For the hash function in the above example, if the last two digits of the input key
are the same, the output of the hash function will also be the same. For example, when querying for students with student numbers 12836 and 20336, we find:
12836 % 100 = 36
20336 % 100 = 36
As shown in Figure 6-3, both student numbers point to the same name, which is obviously incorrect. This situation where multiple inputs correspond to the same output is known as hash collision.
Figure 6-3 Example of hash collision
It is easy to understand that the larger the capacity n
of the hash table, the lower the probability of multiple keys being allocated to the same bucket, and the fewer the collisions. Therefore, expanding the capacity of the hash table can reduce hash collisions.
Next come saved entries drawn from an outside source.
Computed values

* SnHfGe2O8 (Cmm2), (010) in-plane biaxial strain of -2.4%: mBJ electron effective mass m* 0.38 m_e
* Ge2Si3C3Sn2 (P3m1), (0001) in-plane biaxial strain of +1%: rev-vdW-DF2 unit cell dimension a 3.318 Å, cell parameter along the c axis 17.77 Å, ρ_calc 4.928 g/cm³, avg. NN distance rNN 2.090 Å, distance from germanium to the closest atom in its first coordination shell 2.323 Å, longest center-to-vertex distance in the Ge coordination polyhedron 2.731 Å
* ZrS3 (P21/m), +2% biaxial strain in the (001) plane, other dimensions held: MACE-MPA-0+D3(BJ) (machine-learned potential) (remark: without LO-TO splitting) highest Γ-point phonon frequency 490 cm^-1 [observed: unstrained ZrS3 (P21/m): highest zone-centre phonon = 525 cm⁻¹ (Raman)]
* NbKO2S (P4mm): PET-OMat-S (machine-learned potential) volume 19.2 A^3/atom
* Ge2SSe (P4/mmm): optB88-vdW Voigt–Reuss–Hill shear modulus 43.81 GPa, aggregate Young's modulus Y (VRH) 105.3 GPa, elastic tensor component C11 114.0 GPa, elastic tensor component C12 51.59 GPa, elastic tensor component C13 10.53 GPa, elastic tensor component C33 155.7 GPa
* Li4ReO4 (I4/m): DFT-PBEsol (remark: doubtful) average nearest-neighbor distance at the 4-coordinate Re site 1.917 Å
* ordered Mg0.5Zn0.5Ir2O4 (F-43m): DFT-PBEsol (remark: doubtful) unit cell dimension a 8.628 Å, average nearest-neighbor distance at the 6-coordinate Ir site 2.062 Å
* Cd4Sc (I4/m): DFT (LDA) density of states at the Fermi level 0.521 states/eV per atom
* Fe5Co2Pd3 (P4/mmm): rev-vdW-DF2 density of states at the Fermi level 0.941 states/eV per atom, spin polarisation of the electronic states near the Fermi level -66.36 %, maximum site-projected spin moment 2.957 μB
* PbZrSrBaO6 (Pmmm): rVV10+U volume 15.5 A^3/atom
* Pb2TlCsF6 (R3), (0001) in-plane biaxial strain of +1%: PBE0@PBE calculated Eg (direct) 5.943 eV
* SnMgGe2N4 (Cm): DFT (r2SCAN) unit cell dimension a 8.961 Å, lattice parameter b 5.598 Å, cell parameter along the c axis 5.119 Å, ρ_calc 5.318 g/cm³, avg. NN distance rNN 1.909 Å, conventional-cell β 123.2 °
Simulation summary

crystal; space group; theory; result
Co4 Ge4 Sc1 Sn2; I-42m; r²SCAN; "⟨V_Bader⟩(Sc) 12.1 Å3; ⟨V_Bader⟩(Co) 13.0 Å3; ⟨V_Bader⟩(Sn) 19.9 Å3; ⟨V_Bader⟩(Ge) 17.7 Å3"
Al4 Cu1 In1 Se8; C2; r²SCAN; "⟨V_Bader⟩(Cu) 15.7 Å3; ⟨V_Bader⟩(In) 20.4 Å3; ⟨V_Bader⟩(Al) 6.4 Å3; ⟨V_Bader⟩(Se) 35.6 Å3"
In1 Pt2 Sn2; P63/mmc; r²SCAN; "⟨V_Bader⟩(Pt) 24.1 Å3; ⟨V_Bader⟩(In) 18.4 Å3; ⟨V_Bader⟩(Sn) 20.4 Å3"
Ir1 La3 Pd1; C2/m; r²SCAN; "⟨V_Bader⟩(La) 29.0 Å3; ⟨V_Bader⟩(Ir) 34.5 Å3; ⟨V_Bader⟩(Pd) 33.7 Å3"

Calculated properties

With DFT (r2SCAN), we obtain for a neutral C vacancy defect in HfWRuC (P-6m2, no. 187) (supercell size: 32 atoms, reference: pure elements) a defect formation enthalpy ΔHf of 2.04 eV.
First-principles data

Ir4P4Te3S (R3) (+3% biaxial strain in the (0001) plane, other dimensions held) was studied in PBEsol (remark: without LO-TO splitting), where its highest Γ-point phonon frequency equals 367 cm⁻¹. As measured, unstrained Al2O3 (corundum, R-3c) has a highest zone-centre phonon of 751 cm⁻¹ (ceramic, Raman backscattering). theta-Al2O3 (C2/m) (+2% biaxial strain in the (001) plane, other dimensions held) was studied in r²SCAN (remark: without LO-TO splitting), where its highest Γ-point phonon frequency equals 818 cm⁻¹. K7TaO6 (R3, rhombohedral) was studied in PBEsol (remark: without LO-TO splitting), where its highest Γ-point phonon frequency equals 621 cm⁻¹. wurtzite CdSe (P63mc) (-2% biaxial strain in the (10-10) plane) was studied in r²SCAN (remark: without LO-TO splitting), where its highest Γ-point phonon frequency equals 191 cm⁻¹. PdCu2 (P-3m1, trigonal) was studied in SevenNet-0 (machine-learned potential) (remark: without LO-TO splitting), where its highest Γ-point phonon frequency equals 203 cm⁻¹. Within PET-OMat-S (machine-learned potential), CaSc2Ru (P4/mmm) (remark: without LO-TO splitting) is found to have a highest Γ-point phonon frequency of 272 cm⁻¹. PbCd2SSe2 (P3m1) was studied in LDA (remark: without LO-TO splitting), where its highest Γ-point phonon frequency equals 217 cm⁻¹. Within PBEsol, CoIrGe2 (Pmn2_1, orthorhombic) (-1% uniaxial strain along [010]) (remark: without LO-TO splitting) is found to have a highest Γ-point phonon frequency of 287 cm⁻¹. Within PBEsol, AgCu2PS4 (Pmn2_1, orthorhombic) (+2.4% uniaxial strain along [010], other dimensions held) (remark: without LO-TO splitting) is found to have a highest Γ-point phonon frequency of 479 cm⁻¹. YScIn2N4 (C2/m, monoclinic) was studied in MACE-MPA-0 (machine-learned potential) (remark: without LO-TO splitting), where its highest Γ-point phonon frequency equals 496 cm⁻¹. WNbGe2 (P-6m2, hexagonal) was studied in PET-OMAD-S (machine-learned potential) (remark: without LO-TO splitting), where its highest Γ-point phonon frequency equals 305 cm⁻¹. ordered AlAs0.5Sb0.5 (R3m, rhombohedral) was studied in r²SCAN (remark: without LO-TO splitting), where its highest Γ-point phonon frequency equals 361 cm⁻¹. HfTiN2O (I4mm, tetragonal) (-0.8% biaxial strain in the (110) plane) was studied in BLYP+U (remark: without LO-TO splitting), where its highest Γ-point phonon frequency equals 782 cm⁻¹. CdGaSbTe (R3m) (+0.75% biaxial strain in the (0001) plane) was studied in LDA (remark: without LO-TO splitting), where its highest Γ-point phonon frequency equals 206 cm⁻¹. Within PET-MAD-S 1.6 (machine-learned potential), B27 TiSi (+0.8% biaxial strain in the (100) plane) (remark: without LO-TO splitting) is found to have a highest Γ-point phonon frequency of 438 cm⁻¹. SrIn4Bi2 (C2/m, monoclinic) was studied in HSE06 (remark: without LO-TO splitting), where its highest Γ-point phonon frequency equals 131 cm⁻¹.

As shown in Figure 6-4, before expansion, key-value pairs (136, A)
and (236, D)
collided; after expansion, the collision is resolved.
Figure 6-4 Hash table expansion
Similar to array expansion, resizing a hash table requires migrating all key-value pairs from the original hash table to the new one, which is time-consuming. Furthermore, since the capacity capacity
of the hash table changes, we need to recalculate the storage positions of all key-value pairs using the hash function, which adds to the computational overhead of the resizing process. Therefore, programming languages often reserve a sufficiently large capacity for the hash table to prevent frequent resizing.
The load factor is an important concept for hash tables. It is defined as the ratio of the number of elements in the hash table to the number of buckets. It is used to measure the severity of hash collisions and is often used as a trigger for resizing the hash table. For example, in Java, when the load factor exceeds 0.75
, the system will resize the hash table to twice its original size.